# Task details:
Line by line, restate the listing below without any change.

# The data:
■ ■ ■
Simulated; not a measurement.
{"formula": "ZnBe2Cl6", "space_group": "C2/c", "property": "orbital make-up of the electronic states", "method": {"name": "r²SCAN, with Löwdin's projections of the states", "program": "our DFT code", "known_error": "In our tests on 61 crystals, our DFT code and VASP agreed within 0.05 eV on a centre and 1 point on a share nine times in ten, but another choice of orbitals often changes a share by 10 to 60% of itself, and typically moves a centre by 0.1 eV, or by 0.3 for an early metal's d and 0.7 for a metal's p."}, "notes": ["Our DFT code projects the states on free atoms' orbitals, made orthogonal by Löwdin's method, and our own script averages over energy, so counts and shares are approximate.", "A shell's centre is the mean energy of the middle 80% of its filled states, over all its element's atoms, and its marks are the means around their 10% and 90% points. Its count includes its share of the bonds, so a formally empty shell has one too.", "In our tests against measurement (in arXiv:1505.05245 and arXiv:2007.11150), r²SCAN put the d states of Zn and Cd 1.6 to 3.2 eV too high.", "Energies are from the valence-band top, and states are counted down to −17 eV. A shell may have gaps between its marks, so its centre is a mean and needn't be a level. Weight in a distant band can pull a mark far out, and the centre too.", "The shares of the highest filled and the lowest empty state are means over any states that are degenerate with them. Those within 0.3 eV can differ, since a flatter band nearby can outweigh that state.", "The remaining notes are on the crystal's structure and ground state.", "The gap of a halide in r²SCAN is typically 25 to 35% too narrow, by our tests."], "caution": "Some of these results are doubtful; see the notes after them.", "values": {"filled_shells": {"Zn 3d": {"electrons_per_atom": 10.0, "centre_eV": -4.91, "lower_mark_eV": -5.2, "upper_mark_eV": -3.4}, "Cl 3p": {"electrons_per_atom": 5.4, "centre_eV": -1.59, "lower_mark_eV": -4.0, "upper_mark_eV": -0.3}}, "shares_within_0.3_eV_of_the_valence_band_top_percent": {"Cl 3p": 97, "Zn 3d": 2, "the rest": 1}, "shares_within_0.3_eV_of_the_conduction_band_bottom_percent": {"Cl 3p": 16, "the rest": 84}, "shares_of_the_highest_filled_state_percent": {"Cl 3p": 97, "Zn 3d": 2, "the rest": 1}, "shares_of_the_lowest_empty_state_percent": {"Cl 3p": 15, "the rest": 85}}, "structure": {"cell": {"a": 12.336, "b": 12.627, "c": 5.787, "beta": 114.39}, "sites": [["Zn", "4e", 0, 0.2137, 0.25], ["Be", "8f", 0.2205, 0.4226, 0.331], ["Cl", "8f", 0.1064, 0.1064, 0.587], ["Cl", "8f", 0.12, 0.3034, 0.109], ["Cl", "8f", 0.1791, 0.4367, 0.6348]], "relaxed_in": "r²SCAN", "starting_structure": "a calculated one from the Alexandria database"}, "ground_state": {"method": "r²SCAN", "program": "our DFT code", "energy_above_hull_meV_per_atom": 15, "magnetic_order": "none"}, "notes_on_the_results": {"notes": ["The rest of the states lies in shells that aren't named, such as most elements' outer s, or in no orbital, as between the atoms. At the conduction-band bottom it is so large that the named shells are a poor description. Most metals' empty p shells aren't projected on, so their neighbours' counts and shares take in part of that weight."]}, "run_times": {"this_property": ["Our DFT code, r²SCAN single point with density of states (18 atoms, 45 k-points, 539-point k-mesh for the density of states): 33 s on 16 vCPUs (Intel Xeon)."]}}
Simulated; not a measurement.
{"formula": "Al3BN4", "space_group": "Cm", "property": "elastic stiffness", "method": {"name": "r²SCAN, from the stresses under small strains with the atoms relaxed, at 0 K", "program": "dft", "known_error": "In our tests of r²SCAN on semiconductors and insulators without moments, the bulk modulus was typically 6% from the measured one (167 crystals), and the shear modulus 4%, mostly too high (57)."}, "notes": ["The remaining notes are on the crystal's structure and ground state.", "The gap in r²SCAN is typically 20 to 30% too narrow, by our tests."], "caution": "Some of these results are doubtful; see the notes after them.", "structure": {"cell": {"a": 10.835, "b": 2.993, "c": 5.17, "beta": 117.64}, "sites": [["Al", "2a", 0, 0, 0], ["Al", "2a", 0.2391, 0, 0.5791], ["Al", "2a", 0.4838, 0, 0.4781], ["B", "2a", 0.7332, 0, 0.0493], ["N", "2a", 0.0495, 0, 0.3857], ["N", "2a", 0.2869, 0, 0.2625], ["N", "2a", 0.5668, 0, 0.8904], ["N", "2a", 0.7998, 0, 0.8281]], "relaxed_in": "r²SCAN", "starting_structure": "an ordered model of a disordered alloy, made by putting other elements into a structure from the Materials Project or the Crystallography Open Database and relaxing it with the learned potential PET-OMat"}, "values": {"bulk_modulus_GPa": null, "shear_modulus_GPa": null, "young_modulus_GPa": null, "poisson_ratio": null, "elastically_stable": null, "elastic_constants_GPa": null, "density_g_per_cm3": 3.3}, "ground_state": {"method": "r²SCAN", "program": "dft", "energy_above_hull_meV_per_atom": 259, "magnetic_order": "none"}, "notes_on_the_results": {"notes": ["A strain of about 1% moves atoms by up to 0.43 Å, and that cell ends about 13 meV per atom below the relaxed crystal. So the crystal is unstable, or only a small barrier keeps it from a lower structure, and there are no reliable elastic constants. Atoms of the site N2, counting that element's sites in the structure's order, move furthest, one of them roughly along b, under the strain ε₅ = −1.5%, ε₆ = +1.5% (x along a and y in the plane of a and b).", "A linear fit to the stresses all the same gives, in GPa, C₁₁ = 447, C₁₂ = 125, C₁₃ = 134, C₂₂ = 408, C₂₃ = 122, C₃₃ = 457, C₄₄ = −420, C₅₅ = 163, C₆₆ = −69.7, C₁₅ = 14.3, C₂₅ = −20.6, C₃₅ = −10.8, C₄₆ = −357 (atoms relaxed under strains of about 1%, x along a and y in the plane of a and b). By those the crystal would be mechanically unstable. These numbers may be far off, and don't count as results.", "That fit includes the lower structure's stress, so its numbers aren't this crystal's."]}, "run_times": {"this_property": ["r²SCAN relaxation in a fixed cell for the elastic constants, 8 runs (8 atoms, 240 k-points): from 14 s (5 steps) to 66 s (11 steps) on 4 vCPUs, summing to 5.1 min."]}}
■ ■ ■
# Response to this task:
Simulated; not a measurement.
{"formula": "ZnBe2Cl6", "space_group": "C2/c", "property": "orbital make-up of the electronic states", "method": {"name": "r²SCAN, with Löwdin's projections of the states", "program": "our DFT code", "known_error": "In our tests on 61 crystals, our DFT code and VASP agreed within 0.05 eV on a centre and 1 point on a share nine times in ten, but another choice of orbitals often changes a share by 10 to 60% of itself, and typically moves a centre by 0.1 eV, or by 0.3 for an early metal's d and 0.7 for a metal's p."}, "notes": ["Our DFT code projects the states on free atoms' orbitals, made orthogonal by Löwdin's method, and our own script averages over energy, so counts and shares are approximate.", "A shell's centre is the mean energy of the middle 80% of its filled states, over all its element's atoms, and its marks are the means around their 10% and 90% points. Its count includes its share of the bonds, so a formally empty shell has one too.", "In our tests against measurement (in arXiv:1505.05245 and arXiv:2007.11150), r²SCAN put the d states of Zn and Cd 1.6 to 3.2 eV too high.", "Energies are from the valence-band top, and states are counted down to −17 eV. A shell may have gaps between its marks, so its centre is a mean and needn't be a level. Weight in a distant band can pull a mark far out, and the centre too.", "The shares of the highest filled and the lowest empty state are means over any states that are degenerate with them. Those within 0.3 eV can differ, since a flatter band nearby can outweigh that state.", "The remaining notes are on the crystal's structure and ground state.", "The gap of a halide in r²SCAN is typically 25 to 35% too narrow, by our tests."], "caution": "Some of these results are doubtful; see the notes after them.", "values": {"filled_shells": {"Zn 3d": {"electrons_per_atom": 10.0, "centre_eV": -4.91, "lower_mark_eV": -5.2, "upper_mark_eV": -3.4}, "Cl 3p": {"electrons_per_atom": 5.4, "centre_eV": -1.59, "lower_mark_eV": -4.0, "upper_mark_eV": -0.3}}, "shares_within_0.3_eV_of_the_valence_band_top_percent": {"Cl 3p": 97, "Zn 3d": 2, "the rest": 1}, "shares_within_0.3_eV_of_the_conduction_band_bottom_percent": {"Cl 3p": 16, "the rest": 84}, "shares_of_the_highest_filled_state_percent": {"Cl 3p": 97, "Zn 3d": 2, "the rest": 1}, "shares_of_the_lowest_empty_state_percent": {"Cl 3p": 15, "the rest": 85}}, "structure": {"cell": {"a": 12.336, "b": 12.627, "c": 5.787, "beta": 114.39}, "sites": [["Zn", "4e", 0, 0.2137, 0.25], ["Be", "8f", 0.2205, 0.4226, 0.331], ["Cl", "8f", 0.1064, 0.1064, 0.587], ["Cl", "8f", 0.12, 0.3034, 0.109], ["Cl", "8f", 0.1791, 0.4367, 0.6348]], "relaxed_in": "r²SCAN", "starting_structure": "a calculated one from the Alexandria database"}, "ground_state": {"method": "r²SCAN", "program": "our DFT code", "energy_above_hull_meV_per_atom": 15, "magnetic_order": "none"}, "notes_on_the_results": {"notes": ["The rest of the states lies in shells that aren't named, such as most elements' outer s, or in no orbital, as between the atoms. At the conduction-band bottom it is so large that the named shells are a poor description. Most metals' empty p shells aren't projected on, so their neighbours' counts and shares take in part of that weight."]}, "run_times": {"this_property": ["Our DFT code, r²SCAN single point with density of states (18 atoms, 45 k-points, 539-point k-mesh for the density of states): 33 s on 16 vCPUs (Intel Xeon)."]}}
Simulated; not a measurement.
{"formula": "Al3BN4", "space_group": "Cm", "property": "elastic stiffness", "method": {"name": "r²SCAN, from the stresses under small strains with the atoms relaxed, at 0 K", "program": "dft", "known_error": "In our tests of r²SCAN on semiconductors and insulators without moments, the bulk modulus was typically 6% from the measured one (167 crystals), and the shear modulus 4%, mostly too high (57)."}, "notes": ["The remaining notes are on the crystal's structure and ground state.", "The gap in r²SCAN is typically 20 to 30% too narrow, by our tests."], "caution": "Some of these results are doubtful; see the notes after them.", "structure": {"cell": {"a": 10.835, "b": 2.993, "c": 5.17, "beta": 117.64}, "sites": [["Al", "2a", 0, 0, 0], ["Al", "2a", 0.2391, 0, 0.5791], ["Al", "2a", 0.4838, 0, 0.4781], ["B", "2a", 0.7332, 0, 0.0493], ["N", "2a", 0.0495, 0, 0.3857], ["N", "2a", 0.2869, 0, 0.2625], ["N", "2a", 0.5668, 0, 0.8904], ["N", "2a", 0.7998, 0, 0.8281]], "relaxed_in": "r²SCAN", "starting_structure": "an ordered model of a disordered alloy, made by putting other elements into a structure from the Materials Project or the Crystallography Open Database and relaxing it with the learned potential PET-OMat"}, "values": {"bulk_modulus_GPa": null, "shear_modulus_GPa": null, "young_modulus_GPa": null, "poisson_ratio": null, "elastically_stable": null, "elastic_constants_GPa": null, "density_g_per_cm3": 3.3}, "ground_state": {"method": "r²SCAN", "program": "dft", "energy_above_hull_meV_per_atom": 259, "magnetic_order": "none"}, "notes_on_the_results": {"notes": ["A strain of about 1% moves atoms by up to 0.43 Å, and that cell ends about 13 meV per atom below the relaxed crystal. So the crystal is unstable, or only a small barrier keeps it from a lower structure, and there are no reliable elastic constants. Atoms of the site N2, counting that element's sites in the structure's order, move furthest, one of them roughly along b, under the strain ε₅ = −1.5%, ε₆ = +1.5% (x along a and y in the plane of a and b).", "A linear fit to the stresses all the same gives, in GPa, C₁₁ = 447, C₁₂ = 125, C₁₃ = 134, C₂₂ = 408, C₂₃ = 122, C₃₃ = 457, C₄₄ = −420, C₅₅ = 163, C₆₆ = −69.7, C₁₅ = 14.3, C₂₅ = −20.6, C₃₅ = −10.8, C₄₆ = −357 (atoms relaxed under strains of about 1%, x along a and y in the plane of a and b). By those the crystal would be mechanically unstable. These numbers may be far off, and don't count as results.", "That fit includes the lower structure's stress, so its numbers aren't this crystal's."]}, "run_times": {"this_property": ["r²SCAN relaxation in a fixed cell for the elastic constants, 8 runs (8 atoms, 240 k-points): from 14 s (5 steps) to 66 s (11 steps) on 4 vCPUs, summing to 5.1 min."]}}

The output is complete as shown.